The issue started with a guy writing a regular textbook about Muhammad and Islam for children. He couldn't get anyone to illustrate it because they were vary of violating the Islamic rule about not illustrating the Prophet.
So this christian newspaper decides that's their cue to contact a lot of well known Danish cartoonists to fix that, but instead of asking them to support this guy's efforts and challenging this obstacle by having them illustrate his story, they decide that gag cartoons are appropriate. If you'd actually read the cartoons, you'd know that half of them are making fun of the newspaper for coming up with the assignment in the first place. Because they rightly perceived the paper's editorial staff as a bunch of religious hypocrites.
For the first months this was dismissed as just this heavily religious newspaper acting like a bunch of hypocrites who were attacking Islam for purely religious reasons. Quite rightly, too.
It was only when several Imams in Denmark kept asking for the Danish government to intervene and punish them and later started misrepresenting these cartoons abroad and pressure started coming from Islamic countries to actually punish them, that the mess started.
The Newspaper editor who started this is a hypocritical asshole, but he still has freedom of speech.

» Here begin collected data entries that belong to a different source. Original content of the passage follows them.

Trigonal MgZnIn4Se8 from first principles

This crystal was built from MgMnIn4Se8 (R3m) by replacing Mn by Zn.

The geometry is from PBEsol (420 eV cutoff) under symmetry constraints. Single-point runs followed with the hybrid HSE06. Values from the machine-learned potential PET-OMat-S and r2SCAN follow a separate relaxation.

Computing times, on virtual CPUs of a shared AMD EPYC server
Method | k-points | One run
PBEsol | 5×5×5 | 1.7 min on 1 CPU
r2SCAN | 5×5×5 | 65 s on 1 CPU
HSE12s | 3×3×3 | 92 s on 2 CPUs
HSE06 | 5×5×5 | 75 s on 12 CPUs
PET-OMat-S | n/a | under 1 s on 1 CPU
One run is the wall time to compute the 14-atom cell from scratch, at fixed geometry with those k-points, plus any analysis of its bands, orbitals and charges, which differs between methods.

data_MgZnIn4Se8
_symmetry_space_group_name_H-M 'R3m'
_symmetry_Int_Tables_number 160
_cell_length_a 7.962
_cell_length_b 7.962
_cell_length_c 19.303
_cell_angle_alpha 90
_cell_angle_beta 90
_cell_angle_gamma 120
loop_
_atom_site_label
_atom_site_fract_x
_atom_site_fract_y
_atom_site_fract_z
Mg1 0 0 0.0004
Zn1 0 0 0.374
Se1 0 0 0.1348
Se2 0 0 0.6242
Se3 0.0343 0.5172 0.1303
Se4 0.3075 0.1538 0.2976
In1 0 0 0.7616
In2 0.1624 0.3247 0.2151

Mg has 4 Se at 2.57 to 2.59 Å; Zn has 6 Se at 2.58 to 2.69 Å.

Property | Method and value
Band gap (eV) | PBEsol gives 0.00, HSE06 gives 0.77, r2SCAN gives 0.38
Formation energy (eV/atom) | PBEsol gives −0.587, PET-OMat-S gives −0.599, r2SCAN gives −0.780
Volume per atom (Å³) | PBEsol gives 25.23, PET-OMat-S gives 26.51, r2SCAN gives 25.60
Bulk modulus (GPa) | PET-OMat-S gives 50
Harmonic-mean electron mass (m_e) | HSE06 gives 0.083, r2SCAN gives 0.074

It has no band gap in PBEsol.

At 0 K, PET-OMat-S finds no imaginary vibration at the zone centre.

Monoclinic LiScAlNbO6 from first principles

LiScAlNbO6 was modelled from LiBi2NbO6 (Pm; itself made from PbTiO3 by substitution) by replacing 50% of the Bi by Sc in an ordered pattern, then replacing Sc by Al, then replacing Bi by Sc.

Structure relaxed by PBEsol in the program VASP. Also run on that structure: r2SCAN (VASP). Relaxed separately: the machine-learned potential MACE-MPA-0+D3(BJ).

Computing times, on virtual CPUs of a shared server
Method | k-points | One run
PBEsol (VASP) | 6×6×3 | 2.5 min on 1 CPU
r2SCAN (VASP) | 6×6×3 | 6.8 min on 1 CPU
MACE-MPA-0+D3(BJ) | n/a | under 1 s on 1 CPU
One run is the wall time to compute the 10-atom cell from scratch, at fixed geometry with those k-points, plus any analysis of its bands, orbitals and charges, which differs between methods.

An atom moved by 0.9 Å as the cell relaxed, so its bonds may not be those that it was built with. The cell's proportions changed by 57% as it relaxed.

data_LiScAlNbO6
_symmetry_space_group_name_H-M 'Pm'
_symmetry_Int_Tables_number 6
_cell_length_a 5.113
_cell_length_b 3.338
_cell_length_c 7.536
_cell_angle_alpha 90
_cell_angle_beta 108.83
_cell_angle_gamma 90
loop_
_atom_site_label
_atom_site_fract_x
_atom_site_fract_y
_atom_site_fract_z
Li1 0.2051 0 0.4353
O1 0.4864 0.5 0.9894
O2 0.3164 0 0.7155
O3 0.9082 0.5 0.8565
O4 0.9481 0.5 0.5072
O5 0.8271 0 0.2118
O6 0.3709 0.5 0.344
Nb1 0.673 0.5 0.2753
Al1 0.1801 0.5 0.7556
Sc1 0.7042 0 0.9094

Band gap (eV): PBEsol gives 3.80, r2SCAN gives 4.22
Formation energy (eV/atom): PBEsol gives −2.931, MACE-MPA-0+D3(BJ) gives −2.978
Volume per atom (Å³): PBEsol gives 12.17, MACE-MPA-0+D3(BJ) gives 12.35
Bulk modulus (GPa): MACE-MPA-0+D3(BJ) gives 100

In PBEsol the gap is indirect; the valence edge is mainly O p; the conduction edge is mainly Nb d.

At 0 K, MACE-MPA-0+D3(BJ) finds no imaginary vibration in a supercell of 80 atoms.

Ni2Ge3Si (Aem2)

The starting structure is that of NiGe2 (Cmce), with 1/4 of the Ge replaced by Si in one ordered arrangement.

We optimised the atoms and lattice with plane-wave r2SCAN in VASP, keeping the symmetry. For comparison we relaxed it with PBEsol (VASP) and the machine-learned potential MACE-MPA-0.

Computing times, on virtual CPUs of a shared Intel Xeon server
Method | k-points | One run
r2SCAN (VASP) | 6×6×6 | not given
r2SCAN (GPAW) | 6×6×6 | 17 min on 8 CPUs
PBEsol (VASP) | 6×6×6 | not given
v2-sregTM (VASP) | 6×6×6 | not given
MACE-MPA-0 | n/a | under 1 s on 1 CPU
One run is the wall time to compute the 12-atom cell from scratch, at fixed geometry with those k-points, plus any analysis of its bands, orbitals and charges, which differs between methods.

The properties listed below are for a state with no moment on Ni. The density of states is a broadened average over interpolated bands, and can be 20% or more from the value at the Fermi level itself. The k-mesh alone can make changes of about 3% in the density of states, so its trend here is hardly resolved.

Formation energy (eV/atom): r2SCAN gives −0.124, PBEsol gives −0.267, MACE-MPA-0 gives −0.186
Volume per atom (Å³): r2SCAN gives 14.33, PBEsol gives 14.23, MACE-MPA-0 gives 14.76
Bulk modulus (GPa): MACE-MPA-0 gives 117
Density of states within 0.4 eV of E_F (states/eV per atom): r2SCAN gives 0.34, PBEsol gives 0.35

It has no band gap in r2SCAN.

At 0 K, MACE-MPA-0 finds no imaginary vibration at the zone centre.

The crystal is orthorhombic (Aem2). Its primitive cell in fractional coordinates:
a, b, c = 5.655, 6.077, 6.077 Å; α, β, γ = 124.55°, 90°, 90°
Si 0.0849 0.662 0.162
Si 0.9151 0.162 0.662
Ni 0.7576 0.608 0.8826
Ni 0.2424 0.8826 0.608
Ni 0.7576 0.3826 0.108
Ni 0.2424 0.108 0.3826
Ge 0.6023 0.8556 0.3556
Ge 0.3977 0.3556 0.8556
Ge 0 0.9887 0.9887
Ge 0.5 0.5031 0.5031
Ge 0.5 0.0031 0.0031
Ge 0 0.4887 0.4887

Salman Rushdie writes a great book on important issues and starts living under a death threat. Now, that's a freedom of speech issue that we want to defend.
Having to defend some slack jawed idiot who went out of his way to poke fun of other people's religion when demanding absolute respect for his own? It's like picking John Wayne Gacy as your test case for abolishing the death penalty. It's testing the principle to the breaking point.
And if that's supposed to be Mohammad, I thought he was fairly light skinned and coloured his hair henna? Is that sword authentic for the region and period? I had the impression that curved swords and scimitars are more commonly associated with Islamic countries in the Middle East. It's also very long and doesn't line up with the hand behind his back. Is someone standing behind him with the sword? Is that the joke? And I think maybe his horns are too subtle. They are certainly not very visually interesting. A different angle and a secondary character feeding him a straight line about Islam being peaceful might carry your point across better. Maybe you should get some reference for the turban, too. It looks a little off.